Exploring gitremote-helpers protocol
When working with Git remotes, the three most common protocols to use are
HTTPS, git and SSH. Git is not limited to just those as there is the ability
to extend this to some other protocol. To do this you write a program
called git-remote-<transport>, where git clone <transport>://... will cause
that program to be used to fetch references and objects from the that
location.
The offical documentation describes the overall process as well as the
details of the protocol. As mentioned above, git will spawn a helper program
to deal with transport that it doesn’t handle. It then sends commands via
standard input and expects results from standard output.
The first command git will issue is the capabilities command which helps
git know what other command it will expect. This list is not complete as some
capabilities implies that one or more commands will be supported.
Basics
Essentially, the minimum set of commands to support are these ones:
list- list referencesfetch- fetch a referencepush- push a reference.option- set an option.
I started out looking at connect and stateless-connect.
The connect command requires a bi-directional connection and is built on top
of receive-pack and upload-pack. The stateless version is marked as
experimental and for internal use only, and uses git’s wire-protocol version 2.
The former one is likely better option if you can control the server side.
Cloning
Running the command:
git clone base://foo/bar
This will invoke:
git-remote-base <remote-name> <remote-url>
Which for the above command will be:
git-remote-base origin base://foo/bar
As origin is the default name for the remote.
Additional the git directory - defined by the environment variable called
GIT_DIR will be set to the <cwd>/bar/.git if you provided the name of the
destination directory so git clone base://foo/bar bar_01 then it would be set
to <cwd>/bar_01/.git.
The messages for performing a clone are as follows:
- capabilities
- option progress true
- option verbosity 1
- object-format true
- list
- option check-connectivity true
- option cloning true
- fetch
Pushing
Running the commands
git remote add base-test base://fs/example
git push base-test main
The remote name will be base-test in this case and remote URL is
base://fs/example. The GIT_DIR environment variable will be the directory
to the git directory for that repository.
The messages for performing a push are as follows:
- capabilities
- option progress true
- option verbosity 1
- option object-format true
- push refs/heads/main:refs/heads/main
Prior Art
Amazon have shared a git remote helper that uses S3 called
git-remote-s3.
Their implementation does not store objects as loose or packs but instead as bundles, when you perform a push they save a bundle of the reference you are pushing and upload the bundle.

****************************************

According to the article on the gitremote-helpers protocol, which command does git issue first to the helper program?

****************************************

DFT results

1. InGaZnO4 (amorphous), In atom (neighbours O at 2.10, 2.17, 2.19, 2.21, 2.25 and 2.34 Å; nearest metal Ga at 2.97 Å; 4.35 Å from the defect) at an O vacancy (charge +1; the missing O was bonded to 1 Ga and 2 Zn; nearest metals Ga at 1.7 Å, Zn at 2.1 Å, Zn at 2.4 Å, Ga at 3.2 Å and Ga at 3.4 Å): HSE06 on r²SCAN geometries (remark: a learned potential made the glass; it may ionize in a larger cell; this form is never the stable one in HSE06) atomic s spin population ρs in the PAW sphere 0.002 electrons, p spin population ρp inside the atom's PAW sphere 0.000 electrons, d component of the site-projected spin magnetisation (PAW sphere) 0.000 electrons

Computed values

We ran BEEF-vdW on cadmium orthogermanate (space group I4/mmm) and found that its mean electron effective mass is 0.13 electron masses. In experiments on Cd2GeO4 (amorphous), the electron mass is 0.33 m_e.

formula, space group, case, theory, remark, result
NTa₂(01-12) surface, P-3m1, -, r²SCAN, -, workfunction 4.09 eV
PrCo2Ge2, I4/mmm, (001) surface, "PET-MAD, on structures that it relaxed and DFT didn't", "on the Pr side of (001), next to Pr", "E_ads(dissociated H₂, adjacent fragments, MLIP//MLIP) -0.69 eV"
Zr4Ni4Sn3Sb, P-43m, -, r²SCAN, -, E_form -0.76 eV per atom
Ca₁₈K₂Na₄O₂₁, P-3m1, -, r²SCAN+rVV10, -, mean atomic volume 14.6 Å^3/atom
Sc3Hf2B4N3, P63mc, -, GGA-PBEsol, -, magnetic moment 0.00 μ_B/atom
AlSiTe, R-3m, element: Te, r²SCAN+D4, -, energy to create one tellurium vacancy on a crystal facet 3.12 eV
Gd₃O₇Sb, Cmcm, -, HSE, -, calculated min. direct gap 4.94 eV
ZnAl2Te2Se2, C2, -, r²SCAN+rVV10, -, modulus of elasticity in shear 25 GPa; modulus of elasticity 62 GPa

Simulation summary

r2SCAN predicts that PdAuBi₄ (P2₁/c, No. 14) has a lattice parameter along the a axis of 6.875 Å, a lattice constant b of 6.869 Å, a cell length c of 6.874 Å, a D_calc of 11.66 g/cc, an average nearest-neighbor distance of 2.802 Å and a lattice angle β of the conventional cell of 90.06 deg.
r2SCAN predicts that Mn on the Hf site in HfCu₂ (I4/mmm, No. 139) (1/9 substitution) has a lattice parameter along the a axis of 3.248 Å, a cell length c of 8.317 Å, an avg. dopant–NN distance (10 neighbors) of 2.695 Å and a volume change per atom of -1.091 %.
r2SCAN gives Pt₂Pd₈Sn (C2/m, No. 12) a lattice parameter along the a axis of 14.23 Å, a lattice constant b of 3.961 Å, a cell length c of 6.178 Å, a D_calc of 13.40 g/cc, an average nearest-neighbor distance of 2.765 Å and a lattice angle β of the conventional cell of 104.6 deg.
r2SCAN predicts that Na on the Sr site (site 2 of 2) in Sr₄RuGaO₈ (Cmmm, No. 65) (12.5% Na-doped) (remark: not the ground state) has a lattice parameter along the a axis of 5.509 Å, a lattice constant b of 12.41 Å, a cell length c of 5.510 Å, an avg. dopant–NN distance (9 neighbors) of 2.713 Å and a volume change per atom of -1.102 %.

| formula | case | method | remark | dissociation energy at 0 K [eV] |
|---|---|---|---|---|
| SeCl(NCO)⁻(g) → Se(NCO)⁻(g) + Cl(g) | - | ωB97M-V//ωB97X-D3(BJ) | not checked against measurements | 2.22 |
| the gas-phase dissociation MoOCl(NEt2)⁺ → MoOCl⁺ + NEt2 | - | ωB97M-V//ωB97X-D3(BJ) | not checked against measurements | 4.24 |
| gas-phase dissociation HfCl3(dmp)⁺ → HfCl2(dmp) + Cl⁺ | dmp: 3-dimethylaminopropyl | ωB97M-V//ωB97X-D3(BJ) | not checked against measurements | 10.36 |
| gas-phase fragmentation reaction [AlCl(NH2)2]⁺ → [NH2]⁺ + AlCl(NH2) | - | ωB97M-V//ωB97X-D3(BJ) | not checked against measurements | 6.32 |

****************************************

(EXPECTED ANSWER):
The capabilities command.